We would then refer to the children using children[n] to get the nth child.

We call these types of higher-order trees "N-ary" trees.

Representing a dictionary

How might you use data structures from the intro computer science courses to represent a dictionary, as in a collection of valid words in a language? We brainstormed a few ways:

a list or array
a set
a map, where the key is the word and the value is the definition

For any of these data structures, we calculated that if there are 100,000 valid words and the average word length is 5 characters, we would need at least 500k bytes to store all the words. That's a lot of bytes - and we can do better using an n-ary tree.

We could store a dictionary as an n-ary tree with the root being the beginning of the word and each level of the tree being an additional character in the word. In this example, we store "ant", "cat", and "try".

                            root
                            ---
                           |   |
                            ---
                             |
            ---------------------------------------------------------------
           |             |        | | | | |              |         | | | | |
          ---           ---          ...                ---           ...
         | a |         | c |                           | t |
          ---           ---                             ---
           |             |                               |
     ------------      ----------                    ---------------------
    | |   |  | | |    |    | | | |                  | | | |     |   | | | |
    ...  ---  ...    ---     ...                      ...      ---    ...
        | n |       | a |                                     | r |
         ---         ---                                       ---
          |           |                                         |
     -------------   ---------------------      -----------------------------
    | | |   |   | | | | | | | |   |   | | |    | | | | | | | | | | | | | |   |
     ...   ---  ...    ...       ---   ...                 ...              ---
          | t |                 | t |                                      | y |
           ---                   ---                                        ---

We call this type of data structure a "trie" or a "prefix tree", because each path from the root down to some node in the tree represents a "prefix" or start of a word.

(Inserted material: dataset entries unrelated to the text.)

When a gain peak (mostly the Si-H stretch of SiH3 bonded to Si; the lower in wavenumber of 2 such) in the infrared difference spectrum (after less before, reacting groups only, field normal to the surface, 20 cm-1 line width) of the step Si2H6(g) → Si2H5* + H* (at neighbouring atoms of two dimers in one row (bare Si and bare Ge)) on clean Si(001)-2×1 (2.4 nm² cell) is calculated with r2SCAN+rVV10 (remark: not checked against measurements; this method's intensities are noisy on Si and Ge, and weak ones by twofold or more; the product may have lower forms), the infrared intensity gained (per cell, as that of one line of the same height) is 16 km/mol.

We ran r2SCAN+rVV10//rev-vdW-DF2 on the reaction AlCl* + H* → Al* + HCl* on Cu(111) (remark: this method puts whole depositions too far uphill) and found that its reaction energy (each species adsorbed separately) is 2.31 eV.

Simulation summary

CuInTe2 (space group I-42d)
functional: SevenNet-0 (machine-learned potential)
heat of formation: -0.30 eV/atom
expt.: formation enthalpy = -107.1 kJ/mol

NZr (space group No. 189)
functional: revTPSS
remark: doubtful: it includes the strain energy of another functional's geometry
heat of formation: -1.52 eV/atom
expt.: NZr (fcc metal lattice, Fm-3m): formation enthalpy = -365.3 kJ/mol, or -1.893 eV/atom (298 K)

AgBaBiSr (space group No. 216)
functional: PET-OMAD-S (machine-learned potential)
heat of formation: -0.62 eV/atom

YHfGe (space group P4/nmm)
functional: PET-OMat-S (machine-learned potential)
heat of formation: -0.67 eV/atom

Ca3Sc4O9 (space group R-3)
functional: r²SCAN
heat of formation: -3.54 eV/atom

AlAs₄Ga₅N₂ (space group No. 156)
functional: HSE
remark: doubtful: it includes the strain energy of another functional's geometry
heat of formation: -0.24 eV/atom

Cl₃GeNa (space group No. 161)
functional: GAM
heat of formation: -1.27 eV/atom

Ga₄O₁₂SbSc₃ (space group No. 3)
functional: GGA-PBEsol
heat of formation: -2.41 eV/atom

Li₂PRbS₃Se (space group No. 8)
functional: PET-OMat-S (machine-learned potential)
heat of formation: -0.93 eV/atom

Br₃ClLi₂Zn (space group No. 8)
functional: PET-OMAD-S+D3(BJ) (machine-learned potential)
heat of formation: -1.48 eV/atom

Pb2CaSbBr2Cl (space group P4/mmm)
functional: PET-OMAD-S (machine-learned potential)
heat of formation: -0.99 eV/atom

AuAlTe2 (space group I-42d)
functional: HSE
heat of formation: -0.41 eV/atom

Simulation summary

Within r2SCAN+SOC, a (010)-oriented surface of Cu$_{2}$GeTe$_{3}$ [Imm2] (thickness t = 12.6 Å) (remark: doubtful: it includes the strain energy of another functional's geometry) is found to have a surface energy per unit area of 0.3 J/m2.
Ni on the Ga site (Ni$_{\mathrm{Ga}}$) in alpha-Ga$_{2}$O$_{3}$ [R$\bar{3}$c] (substitution level 1/28) was studied in LDA, where its total magnetic moment per cell equals 1 Bohr magnetons and its highest spin moment of any atom equals 0.737 Bohr magnetons.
Computed values

With r2SCAN shifted to the HSE06 gap, we obtain for α-Li3BN2 a no(589 nm) of 2.00 and a refractive index along the c axis at 589 nm of 1.88.
Calculations on KNaLaNbO5 (P4/nmm) with r2SCAN shifted to the HSE06 gap yield a no(589 nm) of 1.91 and a refractive index along the c axis at 589 nm of 1.90.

It is a 26-ary tree, because there are potentially 26 characters that can follow at each position within a word.

One note: what is the actual data stored in each node of the trie? We'll need to store whether the word that ends in that node is a word or not, because words can be prefixes of each other! For instance "an" is a word, but "ant" is also a word. Therefore the "n" should store a boolean (an int in C) that represents whether or not the word "an" is a valid word.

Tries have many uses:

autocomplete (eg what Google does)
spell checking
data compression
searching for strings

Introducing HW5

In HW5, you will implement a different type of trie: a T9 trie.

T9 is that old way of converting a telephone keypad into numbers:

     --------------------
    |  1   |  2   |  3   |
    |      | ABC  | DEF  |
    |--------------------|
    |  4   |  5   |  6   |
    | GHI  | JKL  | MNO  |
    |--------------------|
    |  7   |  8   |  9   |
    | PQRS | TUV  | WXYZ |
    |--------------------|
    |  *   |  0   |  #   |
    |      |      |      |
     --------------------

The word "exam" would be represented as "3926".

The same number sequence can represent multiple words. "227" can represent "bar", "car", and "cap".

In HW5, you will represent words in T9 as a trie. This will be similar to the dictionary trie we discussed above, except instead of letters, the nodes will be numbers! Take a look at the HW5 spec for a more detailed diagram.

I also gave a demo of the T9 program that you will be building.